All sectors posted positive returns during the quarter, but dispersion between the best and worst performers was notable. The energy sector led the way, more than doubling the S&P 500 Index return. The price of crude oil rose modestly amid renewed turmoil in Iraq. Financials and consumer discretionary stocks lagged, which is slightly unusual in a positive market environment given their pro-cyclical nature.
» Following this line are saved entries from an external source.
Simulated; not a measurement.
{"formula": "Na3MnCr2S6", "space_group": "C2/m", "property": "refractive index and optical absorption", "method": {"name": "r²SCAN by independent particles, moved to HSE06's gap, without excitons, local fields, phonons or spin–orbit coupling", "program": "dft", "known_error": "We have no test on magnets, and in our tests on 54 other crystals with direct gaps over 1.2 eV, it missed the refractive index measured below the gap by 3% on average."}, "notes": ["HSE06 can open a false gap in a magnetic chalcogenide, pnictide or intermetallic compound of V, Cr, Fe, Co or Ni that is really a metal, or make a real gap far too wide: in one of our tests three times the measured one.", "The onsets share the error of HSE06's gap. In our tests on 44 magnetic insulators of 3d metals, HSE06 missed the measured gap, mostly an edge of absorption, by 0.7 eV on average, and was usually too wide.", "Coordinates of k are in the reciprocal axes of the conventional cell.", "The remaining notes are on the crystal's structure and ground state.", "r²SCAN can choose the wrong magnetic order, or give one to a crystal that really has none."], "caution": "Some of these results are doubtful; see the notes after them.", "values": {"refractive_index_at_long_wavelengths": 2.77, "electronic_permittivity": 7.67, "refractive_index_at_589_nm": 2.92, "refractive_index_at_589_nm_by_polarisation": {"nearly perpendicular to the ab plane": 2.48, "along b": 3.02, "at 7° from a": 3.21}, "birefringence_at_long_wavelengths": 0.471, "birefringence_at_589_nm": 0.722, "abbe_number": null, "onset_of_direct_absorption_at_1_per_μm_eV": 0.93, "onset_above_band_gap_eV": 0.12, "onset_of_direct_absorption_at_10_per_μm_eV": 2.26, "direct_absorption_at_589_nm_per_μm": 8.1, "efficiency_of_an_ideal_solar_cell_0.5_μm_thick_by_direct_absorption_percent": 20.6}, "structure": {"cell": {"a": 6.291, "b": 10.663, "c": 6.827, "beta": 108.58}, "sites": [["Na", "2a", 0, 0, 0], ["Na", "4g", 0, 0.3352, 0], ["Mn", "2d", 0, 0.5, 0.5], ["Cr", "4h", 0, 0.1651, 0.5], ["S", "4i", 0.2215, 0, 0.7127], ["S", "8j", 0.2337, 0.334, 0.6965]], "relaxed_in": "r²SCAN", "starting_structure": "a calculated one from the Alexandria database"}, "ground_state": {"method": "r²SCAN", "program": "dft", "energy_above_hull_meV_per_atom": 18, "magnetic_order": "ferromagnetic", "kind_of_order_is_decided_in_this_method": false}, "notes_on_the_results": {"notes": ["Every transition is moved up by 0.73 eV, which makes the least direct gap 0.93 eV, as in HSE06. The band gap in HSE06 is 0.81 eV, and without phonons nothing is absorbed between the two.", "The transition across r²SCAN's least direct gap, at a point near k = (0.37, 0.74, 0.11), is weak: its Kane energy 2|p|²/m is 0.04 eV, as a mean over polarisations. No transition at that point up to 3.0 eV higher has a mean Kane energy of 1 eV.", "Some polarisation reaches 1 per μm at 0.93 eV, and at 1.04 eV all of them do, a spread of 0.10 eV. The first polarisation lies at 11° from a and the last nearly perpendicular to the ab plane, 73° apart.", "Up to 8 eV, the mean ε₂, smoothed by 0.1 eV, has peaks of 2.4 at 1.1 eV, 3.9 at 2.4 eV, 6.4 at 4.1 eV and 7.6 at 5.1 eV.", "Light of 589 nm lies above the direct gap, so the index there is the real part of a complex one, which we haven't tested and which can change fast with the wavelength. The mean index doesn't rise from 656 nm to 486, where it is 2.95 and 2.73, so it has no Abbe number.", "Sunlight (AM1.5G) offers 53.7 mA/cm² above the band gap of 0.81 eV, of which a film 500 nm thick on a mirror, with no reflection at its front, absorbs 42.9 by direct transitions. With only the radiative loss of a perfect absorber with that gap, a film's efficiency would be 20.6%. That is as uncertain as the absorption near the edge.", "The shift exceeds the gap that it corrects, so the strength of the absorption near the edge is uncertain. Where that absorption is strong, the index is uncertain too, even at long wavelengths. In a magnet one shift for all transitions is crude, and those within an ion's own shell, which colour many such crystals, are missing.", "The remaining notes are on the crystal's structure and ground state.", "The magnetic order is undecided, since the lowest states are too close to rank with confidence.", "The gap depends on the order: in r²SCAN and on the same k-points, another state, with opposed spins and no net moment, has a gap that is 0.23 eV wider.", "Calculated moments can open a gap as narrow as this crystal's in one that is really a metal, as r²SCAN's do in TaSe₂, though a real gap may also be wider."]}, "run_times": {"this_property": ["HSE06 single point with band energies, 3 runs (12 atoms, 36 k-points, spin-polarised): from 27 s (bands at 7 k-points) to 47 s (bands at 14 k-points) on 16 vCPUs (Intel Xeon), summing to 1.8 min.", "PBEsol+U single point, 6 runs (12 atoms, 18 k-points, spin-polarised): 5 to 8 s each on 4 vCPUs (Intel Xeon), summing to 40 s.", "PBEsol+U search for the lowest filling of the orbitals (12 atoms, 18 k-points, spin-polarised, light settings): 8 s on 4 vCPUs (Intel Xeon).", "r²SCAN single point with independent-particle optics (12 atoms, 288 k-points, 117 bands, k·p interpolation between the k-points, spin-polarised): 48 s on 16 vCPUs (AMD EPYC).", "r²SCAN single point with independent-particle optics (12 atoms, 288 k-points, 1 k-point for the optics, 30 empty bands, spin-polarised): 52 s on 16 vCPUs (Intel Xeon).", "Together these used 58 vCPU-minutes."]}}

½ H₂). Of its binding on Mo(110): The bound precursor is partly or wholly an ion, with no bond to the face or the layer. Such ions repel, so this binding holds only for about one to a cell, and doesn't show that they would fill the sites. No hybrid checked that transfer of charge, which semilocal functionals tend to overstate. Hydroxylated Si₃N₄ carries a layer of SiC₄H₁₂N from SiMe₂(NMe₂)₂, held by Si–O bonds, in place of some of the face's H (SiMe₂(NMe₂)₂ + H* → SiC₄H₁₂N* + C₂H₇N). Of its reaction on hydroxylated Si₃N₄: In DFT its products didn't keep the equation's bonds while they lay together on the surface, so only their energy apart is given.", "r²SCAN+rVV10": 20.4, "rev-vdW-DF2": 6.5, "optB88-vdW": 20.3}, {"member": "SiMe₃(NMe₂) [(dimethylamino)trimethylsilane]", "note": "By r²SCAN+rVV10, on Mo(110) the inhibitor stays unless it decomposes, and on hydroxylated Si₃N₄ it stays. On Mo(110) H₂ removes a better-held molecule of the layer in about 10^0 s (C₅H₁₄NSi* + H₂ → SiMe₃(NMe₂) + H*, +0.5 eV), which may only thin it, as it's crowded. What that leaves can differ from the calculated gap. On Mo(110) no rate is given for the layer's loss by heat. On hydroxylated Si₃N₄ one more molecule would still lower the free energy, by about 0.3 eV, so a real layer may be denser, and may block better. By r²SCAN+rVV10, on Mo(110) the precursor binds by 3.9 eV and stays, and is assumed to be taken up at every collision, which is an upper limit, as any barrier on its way in is left out. On Mo(110) the inhibitors move aside by up to 2.0 Å, with no barrier calculated for that, so the layer may block more than this. On hydroxylated Si₃N₄ the precursor is taken up by reacting (O–H* + MoCl₅ → O–MoCl₄* + HCl), at under 10^-10 s⁻¹. On hydroxylated Si₃N₄ the top is no saddle, so the rate is rough. Its calculated uptake is at least tenfold faster on Mo(110) by all 3 methods. Mo(110) carries a layer of SiC₅H₁₄N from SiMe₃(NMe₂), held by C–Mo and N–Mo bonds (SiMe₃(NMe₂) → SiC₅H₁₄N* + ½ H₂). Of its binding on Mo(110): The search moved inhibitors by up to 2.0 Å across the face, and the energies include that. No barrier to those moves was calculated, so the layer may block more than this shows. Hydroxylated Si₃N₄ carries a layer of SiC₃H₉ from SiMe₃(NMe₂), held by Si–O bonds, in place of some of the face's H (SiMe₃(NMe₂) + H* → SiC₃H₉* + C₂H₇N). Of its reaction on hydroxylated Si₃N₄: Its top is no saddle, but a structure with its bonds held at the far end of the learned potential's path, which was still rising there, so it's rough. In DFT its products didn't keep the equation's bonds while they lay together on the surface, so only their energy apart is given.", "r²SCAN+rVV10": 17.9, "rev-vdW-DF2": 20.5, "optB88-vdW": 17.7}, {"member": "aniline", "note": "By r²SCAN+rVV10, on Mo(110) the inhibitor stays unless it decomposes, and on hydroxylated Si₃N₄ it reacts too slowly to stay. On Mo(110) no rate is given for the layer's loss by heat. By r²SCAN+rVV10, on Mo(110) the precursor binds by 2.3 eV and stays, and is assumed to be taken up at every collision, which is an upper limit, as any barrier on its way in is left out. On Mo(110) it has no bond, 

null, "raman_active": true, "kinetic_energy": "O 92%", "motion": "stretches Ga–O"}, {"frequency_cm-1": 608, "symmetry": "E1 (⊥ c)", "relative_intensity": 68, "raman_active": true, "kinetic_energy": "O 92%", "motion": "stretches Ga–O"}, {"frequency_cm-1": 620, "symmetry": "A1 (∥ c)", "relative_intensity": 41, "raman_active": true, "kinetic_energy": "O 88%", "motion": "stretches Ga–O"}, {"frequency_cm-1": 656, "symmetry": "E1 (⊥ c)", "relative_intensity": 0, "raman_active": true, "kinetic_energy": "O 97%", "motion": "stretches Ga–O"}, {"frequency_cm-1": 656, "symmetry": "E2", "relative_intensity": null, "raman_active": true, "kinetic_energy": "O 97%", "motion": "stretches Ga–O"}, {"frequency_cm-1": 658, "symmetry": "B1", "relative_intensity": null, "raman_active": false, "kinetic_energy": "O 90%", "motion": "stretches Ga–O"}, {"frequency_cm-1": 659, "symmetry": "A1 (∥ c)", "relative_intensity": 0, "raman_active": true, "kinetic_energy": "O 91%", "motion": "stretches Ga–O"}, {"frequency_cm-1": 665, "symmetry": "E2", "relative_intensity": null, "raman_active": true, "kinetic_energy": "O 98%", "motion": "stretches Ga–O"}, {"frequency_cm-1": 665, "symmetry": "E1 (⊥ c)", "relative_intensity": 0, "raman_active": true, "kinetic_energy": "O 98%", "motion": "stretches Ga–O"}, {"frequency_cm-1": 700, "symmetry": "B1", "relative_intensity": null, "raman_active": false, "kinetic_energy": "O 83%, Ga 17%", "motion": "stretches Ga–O"}, {"frequency_cm-1": 709, "symmetry": "A1 (∥ c)", "relative_intensity": 0, "raman_active": true, "kinetic_energy": "O 99%", "motion": "stretches Ga–O"}, {"frequency_cm-1": 710, "symmetry": "B1", "relative_intensity": null, "raman_active": false, "kinetic_energy": "O 97%", "motion": "stretches Ga–O"}, {"frequency_cm-1": 722, "symmetry": "A1 (∥ c)", "relative_intensity": 0, "raman_active": true, "kinetic_energy": "O 96%", "motion": "stretches Ga–O"}, {"frequency_cm-1": 723, "symmetry": "B1", "relative_intensity": null, "raman_active": false, "kinetic_energy": "O 97%", "motion": "stretches Ga–O"}, {"frequency_cm-1": 733, "symmetry": "B1", "relative_intensity": null, "raman_active": false, "kinetic_energy": "O 98%", "motion": "stretches Ga–O"}, {"frequency_cm-1": 734, "symmetry": "A1 (∥ c)", "relative_intensity": 0, "raman_active": true, "kinetic_energy": "O 99%", "motion": "stretches Ga–O"}, {"frequency_cm-1": 738, "symmetry": "A1 (∥ c)", "relative_intensity": 1, "raman_active": true, "kinetic_energy": "O 96%", "motion": "stretches Ga–O"}, {"frequency_cm-1": 742, "symmetry": "B1", "relative_intensity": null, "raman_active": false, "kinetic_energy": "O 95%", "motion": "stretches Ga–O"}, {"frequency_cm-1": 753, "symmetry": "A1 (∥ c)", "relative_intensity": 0, "raman_active": true, "kinetic_energy": "O 97%", "motion": "stretches Ga–O"}, {"frequency_cm-1": 753, "symmetry": "B1", "relative_intensity": null, "raman_active": false, "kinetic_energy": "O 96%", "motion": "stretches Ga–O"}]}, "ground_state": {"method": "r²SCAN", "program": "dft", "energy_above_hull_meV_per_atom": 0, "magnetic_order": "none"}, "notes_on_the_results": {"notes": ["The second strongest line, at 305 cm⁻¹, is 88% as strong as the strongest, so a small error could make them change places.", "The Born charges, as means over directions and each element's atoms, are 2.78 for Ba, 3.18 for Ga and −2.16 for O. A line's dipole needn't follow from the mean Born charges, since their principal values run from −2.92 to −1.68 for O."]}, "run_times": {"this_property": ["r²SCAN DFPT Γ-point phonons, permittivity and Born charges with their ground state (64 atoms, 16 k-points, further k-points of its own for the field's response): 14 min on 4 vCPUs (Intel Xeon 6975P-C)."]}}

The strong economic and corporate backdrop supports higher stock prices but increased valuations have tempered our expectations. The S&P 500 Index trades at 16.7x next year’s consensus earnings estimates, which is slightly above the 25-year median (16.0x). The Index trades at 2.6x book value, which is in line with the 25-year median. The portfolio, however, trades at 11x our estimate of normal earnings and 1.5x book value, which represents a considerable discount to the market. While higher price-to-earnings levels suggest equity prices may be getting ahead of earnings, interest rates remain near historic lows and the risk premium to own equities versus bonds is still quite compelling.
ATTRIBUTION: 2Q 2014
The Hotchkis & Wiley Large Cap Fundamental Value portfolio (gross and net of management fees) underperformed the Russell 1000 Value Index during the second quarter of 2014. Stock selection in technology was the largest performance detractor for the quarter. Oracle lagged after reporting results slightly below consensus estimates, though our investment thesis remains fully intact. Stock selection in telecommunications also detracted from performance, as our lone position (Vodafone) lagged the market. Vodafone reported modest results and a disappointing outlook due to elevated capital expenditures. Vodafone, Bank of America, and Target were the largest individual performance detractors. Positive stock selection in healthcare, energy, and utilities contributed to performance during the quarter. Royal Dutch Shell, NRG Energy, and American International Group were the largest individual performance contributors.